#### [Problem details]
Your answer should be one number, the count of lines in the data that hold "along".

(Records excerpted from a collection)
Compound	Space group	System	Theory	Remark	Calculated Eg^dir [eV]	expt.
ScIn₄GaN₆	P3m1, trigonal	(0001)-plane biaxial strain: +1.5%	DFT-LDA	-	0.463	-
MgBe₂P₂	P3̄m1, trigonal	[112̄0] axis strained uniaxially by -2.4%	r²SCAN	-	2.843	-
Sb₂Se₃	-	atomically thin sheet	HSE06@PBE	-	1.253	-
zinc-blende GaP	F4̄3m, cubic	-3% biaxial strain parallel to (001), zero out-of-plane strain	PBEsol+D3(BJ)	-	2.311	unstrained GaP (zincblende, F-43m): smallest direct gap = 2.78 eV (300 K)
In₅Al₃P₇As	Cm, monoclinic	(001)-plane biaxial strain: +1.5%	WC	-	1.117	-
SnGeSi14	P-42m	-	GGA-PBE	-	0.331	-
KI	-	atomically thin sheet, using the TlI cell parameters	r²SCAN	-	4.900	-
Ba2CaWO6	Fm-3m	-1.6% biaxial strain in the (001) plane	HSE06@PBE	-	4.712	unstrained Ba2CaWO6 (I4/m): band gap = 3.6 eV (powder, diffuse reflectance)
Sr₂BiTaO₆	Pmm2, orthorhombic	-	revPBE	-	2.251	-
Al₂B₃N₅	C2, monoclinic	-	GW (G0W0@PBE)	-	5.300	-
SiC	C2/c, monoclinic	-	RPBE	doubtful: the gap is so narrow that the bands may be crossed or inverted	0.079	SiC (cubic, F-43m): smallest direct gap = 6.0 eV (300 K)
zinc-blende ZnO	-	-	GW (G0W0@PBE)	-	2.069	band gap = 3.27 eV (zinc blende)
ordered Ge₀.₂₅Si₀.₇₅	R3m, rhombohedral	(0001)-plane biaxial strain: +1.2%	PBE0	-	2.146	-
Sc2AlN3	I4/mmm	-	GW (G0W0@PBEsol)	-	1.534	-
GeBi₂Sb₂Te₇	P3m1, trigonal	-	HSE06@PBE	doubtful: the step to a band edge, which was taken from another method's bands, may not hold here	0.454	-
PbGeI₄	C2/m, monoclinic	-	PBE0@PBE	-	2.926	-
BaPbTi₂O₆	Pmm2, orthorhombic	-	MS2	-	2.473	-
w-AlN	-	-	GW (G0W0@PBE)	-	5.775	band gap = 5.9 eV (wurtzite, 300 K)
ordered Ge₀.₃₇₅Si₀.₆₂₅	Amm2, orthorhombic	[010] axis strained uniaxially by -0.8%	HSE06@PBE	-	1.101	-
Te2Ta2O9	Fdd2	-	r²SCAN	-	3.472	-
YScSi2O7	C2	-	HSE	-	6.835	-
SrIn₂SbP	P6₃mc, hexagonal	[0001] axis strained uniaxially by +1%	PBE0@PBE	doubtful: the step to a band edge, which was taken from another method's bands, may not hold here	0.541	-
ordered HfS₀.₅Se₁.₅	P3m1, trigonal	-	r²SCAN+D3(BJ)+SOC	-	1.384	HfS0.5Se1.5 (alloy, P-3m1): band gap = 1.35 eV (300 K, optical absorption edge)
Na2CO3	C2/m	+1.5% biaxial strain in the (001) plane	r²SCAN	-	4.844	-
With r²SCAN, we obtain for a 2D sheet of bismuth oxide iodide an E_vac − E_CBM of 4.7 eV.
Calculations on a sheet of Sn4Se3Te (+2.25% biaxial strain in its plane) with DFT-LDA yield an E_vac − E_CBM of 3.8 eV.
With r²SCAN, we obtain for a 2D sheet of ordered W0.5Mo0.5S1.5Se0.5 (uniaxial ΔL/L_0 = -2% along the in-plane direction orthogonal to a shortest lattice vector) (remark: doubtful) an E_vac − E_CBM of 4.3 eV.
With GGA-PBEsol, we obtain for a 2D sheet of zirconium disulfide an E_vac − E_CBM of 5.3 eV.
With DFT-LDA, we obtain for a 2D sheet of CdGe5O6 (remark: doubtful) an E_vac − E_CBM of 3.5 eV.
With DFT-LDA, we obtain for a 2D sheet of W2MoS6 an E_vac − E_CBM of 4.4 eV.
Calculations on a 2D sheet of ordered SnSe0.5Te0.5 (biaxial strain ε_∥ = +1%) with GGA-PBEsol yield an E_vac − E_CBM of 3.6 eV.
Calculations on a sheet of SnGeS4 (on the lattice of SnGeSe4) with r²SCAN yield an E_vac − E_CBM of 5.8 eV.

magnesium sulfide (P3m1); HSE06@PBE; calculated smallest valence-to-conduction band gap at the same k-point: 4.355 eV
Cs2PdF6 (Fm-3m), +2% uniaxial strain along [111], other dimensions held; HSE06@PBE; calculated smallest valence-to-conduction band gap at the same k-point: 4.594 eV
rhombohedral perovskite cesium germanium triiodide; HSE06@PBE; calculated smallest valence-to-conduction band gap at the same k-point: 1.050 eV [measured: band gap 1.53 eV]
SnPbSSe (R3m); DFT-PBE (remark: doubtful: the gap is so narrow that the bands may be crossed or inverted); calculated smallest valence-to-conduction band gap at the same k-point: 0.069 eV
bismuth telluride (R-3m); PBE+D3(BJ); calculated smallest valence-to-conduction band gap at the same k-point: 0.254 eV [measured: smallest direct gap 0.18 eV]
w-boron nitride (P6_3mc), -1.5% biaxial strain in the (0001) plane; GFN1-xTB (tight binding); calculated smallest valence-to-conduction band gap at the same k-point: 9.383 eV [measured: BN (hexagonal (h-BN), P63/mmc): smallest direct gap 6.4 eV (film, 300 K, photocurrent spectroscopy)]
famatinite Ga3AlAs4, +0.5% biaxial strain in the (100) plane; GLLB-SC; calculated smallest valence-to-conduction band gap at the same k-point: 1.437 eV [measured: Ga0.75Al0.25As (alloy, F-43m): band gap 1.81 eV (film, 300 K, direct, reflectivity)]
Ge2Sb2Se5 (P-3m1); DFT-HSE06; calculated smallest valence-to-conduction band gap at the same k-point: 0.402 eV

- Ti4NiPt3Ge4 (P-43m): LDA (remark: doubtful: it includes the strain energy of another functional's geometry) energy of mixing ΔE_mix (reference states: TiPtGe and TiNiGe, both in space group F-43m) 14.72 meV atom⁻¹
- PtNi3Ti4Ge4 (P-43m): LDA (remark: doubtful: it includes the strain energy of another functional's geometry) energy of mixing ΔE_mix (reference states: TiPtGe and TiNiGe, both in space group F-43m) 19.52 meV atom⁻¹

{"compound": "V2MoFe", "space_group": "Fm-3m", "method": "r2SCAN meta-GGA", "ν (Hill average)": 0.289, "longitudinal sound velocity v_l (polycrystalline) [km s⁻¹]": 7.001, "isotropic aggregate V_S [km s⁻¹]": 3.816, "elastic Debye temperature θ_D [K]": 541.0}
| compound | space group | case | functional | remark | ΔEf [eV/atom] | expt. |
|---|---|---|---|---|---|---|
| vacancy-ordered double perovskite Rb2ZrCl6 | Fm-3m | - | SCAN | doubtful: it includes the strain energy of another functional's geometry | -2.28 | - |
| SnSi2 | Imm2 | - | r²SCAN | doubtful: it includes the strain energy of another functional's geometry | 0.14 | - |
| Al2ZrO5 | Cmcm | - | PBE | doubtful: it includes the strain energy of another functional's geometry | -3.07 | - |
| CuGaIBr3 | Cm | - | vdW-DF-cx | - | -0.81 | - |
| CoCu2 | Fm-3m | - | MACE-MPA-0 (machine-learned potential) | - | 0.68 | - |
| ZrTiSnSe6 | Cm | - | PBE+D3(BJ) | - | -0.90 | - |
| Ag2Nb4O11 | R3c | - | MACE-MPA-0+D3(BJ) (machine-learned potential) | - | -2.26 | - |
| TaAs2 | C2/m | - | PBEsol | - | -0.52 | - |
| BaZrPI | R3m | - | PET-OMat-S (machine-learned potential) | - | -1.08 | - |
| Hf2TiZrS8 | P2/m | - | LAK | doubtful: it includes the strain energy of another functional's geometry | -1.72 | - |
| Ge2Sb2S5 | Cm | - | PET-OMat-S (machine-learned potential) | - | -0.21 | - |
| MgZn3O4 | Cm | - | r²SCAN | - | -1.94 | - |
| Pd2Se2TeS | P21 | - | PET-OMAD-S (machine-learned potential) | - | -0.27 | - |
| ZrSnS2Se2 | Pm | - | PET-OMat-S+D3(BJ) (machine-learned potential) | - | -0.92 | - |
| CdZnTe2 | I-42d | - | PBE | - | -0.46 | - |
| Ga2Al4As3Sb3 | Pm | - | PBEsol | - | -0.22 | - |
| NaLiTa2O6 | R3 | - | PBE | - | -2.66 | - |
| Ca2TiSnO6 | R3 | - | MACE-MPA-0+D3(BJ) (machine-learned potential) | - | -2.91 | - |
| Ga3Al2PSb2As2 | Cm | - | r²SCAN | doubtful: it includes the strain energy of another functional's geometry | -0.39 | - |
| HfZrSn2Si4O16 | P-4m2 | - | r²SCAN | doubtful: it includes the strain energy of another functional's geometry | -2.92 | - |
| PbCdSSe | R3m | - | PBEsol | - | -0.48 | - |
| Fe5Ni | Cmmm | - | SevenNet-0 (machine-learned potential) | - | 0.01 | - |
| tetragonal SiS2 | I-42d | - | PET-OMat-S (machine-learned potential) | - | -0.64 | SiS2 (Ibam): formation enthalpy -250.6 kJ/mol (298 K) |
| LaOBiSeS | - | sheet | MACE-MPA-0 (machine-learned potential) | - | -1.81 | - |
| PbSb2O6 | P-31m | - | LDA | - | -1.43 | - |
| Ni2GeSi | Pmn21 | - | PBE | - | -0.40 | - |
| GeGa2Te4 | R3m | sheet, 1 layer | rev-vdW-DF2 | - | -0.13 | - |
| BaSrCl4 | P4/mmm | - | r²SCAN | doubtful: it includes the strain energy of another functional's geometry | -2.85 | - |
| NaPb | P4/mmm | - | r²SCAN | doubtful: it includes the strain energy of another functional's geometry | -0.23 | NaPb (I41/acd): formation enthalpy -11 kcal/mol (298 K) |
| Cr2MoWN4 | Fmm2 | - | PET-OMat-S (machine-learned potential) | - | -0.43 | - |
| CuGaSSe | Cc | - | PBE | - | -0.52 | - |
| CaHfIrZn | F-43m | - | PET-OMat-S (machine-learned potential) | - | -0.33 | - |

Calculated properties

GGA-PBEsol gives HfTiCSi (Pm) a heat of formation of -0.78 eV atom⁻¹.

HSE gives BaIn4GeSi2 (P4/mmm, no. 123) (remark: doubtful: it includes the strain energy of another functional's geometry) a heat of formation of -0.02 eV atom⁻¹.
| formula | symmetry | functional | remark | result |
|---|---|---|---|---|
| perovskite SrHfS3 | Pnma, No. 62 | DFT-r2SCAN | - | volume 23 Å³ per atom |
| I4_1/amd BaCu2O2(001) deposited on C2/c Ba2ZnO3(001), lattice match 2 | - | r2SCAN+rVV10 | - | work of separation 1.53 J/m²; shortest distance across 1.92 Å; interface dipole 0.396 eV |
| P6/mmm NdGa2(0001) deposited on Ama2 Sr2GeSe4(100) | - | r2SCAN+rVV10 | - | shortest distance across 2.84 Å; interface dipole 0.903 eV |
| Pm-3m Ti3AlC(100) deposited on Fm-3m Ac(100) | - | r2SCAN+rVV10 | - | work of separation 2.12 J/m²; shortest distance across 2.62 Å; contact potential 1.78 eV |
| I4/mmm BaO2(110)/P4_2/mnm TiO2(110) interface | - | r2SCAN+rVV10 with HSE06 band edges | - | valence offset (film less substrate) 1.74 eV; conduction offset (film less substrate) 2.23 eV |
| P4/mcc NbTe4(100) deposited on P6/mmm YCu5(10-10) | - | r2SCAN+rVV10 | - | work of separation 1.80 J/m²; shortest distance across 2.43 Å; contact potential 1.23 eV |
| P6_3/mmc V2AlC(0001) deposited on Fm-3m PbS(100), lattice match 3 | - | r2SCAN+rVV10 | - | shortest distance across 2.27 Å; interface dipole 0.610 eV |
| I4/mmm MoSi2(001) deposited on R-3m NaHF2(01-12) | - | r2SCAN+rVV10 | - | shortest distance across 1.77 Å; interface dipole 1.54 eV |
| P4_2/mnm RuO2(110) deposited on I4/mmm ZrAl3(001) | - | r2SCAN+rVV10 | - | work of separation 3.66 J/m²; shortest distance across 1.77 Å; contact potential 1.24 eV |
| P4/nmm TaMoN(001) deposited on F-43m TbNiSb(110) | - | r2SCAN+rVV10 with HSE06 band edges | this method failed a lab check: a barrier's change between two metals on one substrate; 4f levels left out | electron barrier 0.396 eV; hole barrier 0.0512 eV |
| GaS on SiH | - | r2SCAN+rVV10 | - | binding energy 8.25 meV/Å²; spacing 2.75 Å; interface dipole -0.00504 eV |
| Im-3m Na(100) deposited on I4/mmm Sr3Ti2O7(001) | - | r2SCAN+rVV10 | this method failed a lab check: work of separation | work of separation 0.507 J/m² |
| P6/mmm TaB2(0001) deposited on P6_3/mmc Re(0001) | - | r2SCAN+rVV10 | - | work of separation 5.80 J/m²; shortest distance across 2.61 Å; contact potential -0.192 eV |
| P-62m SrP(10-10)/C2/c BiVO4(110) interface, lattice match 2 | - | r2SCAN+rVV10 with HSE06 band edges | - | valence offset (film less substrate) 2.22 eV; conduction offset (film less substrate) 0.215 eV |
| Fm-3m Cs2SnCl6(111) on Pnma SrV2O6(100) | - | r2SCAN+rVV10 with HSE06 band edges | - | valence offset (film less substrate) 2.42 eV; conduction offset (film less substrate) 2.13 eV |
| monolayer WS2 on Ta2Se | - | r2SCAN+rVV10 with HSE06 band edges | this method failed a lab check: a barrier's change between two contacts, against spectra | electron barrier 0.238 eV; hole barrier 1.83 eV |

#### [Answer box]
2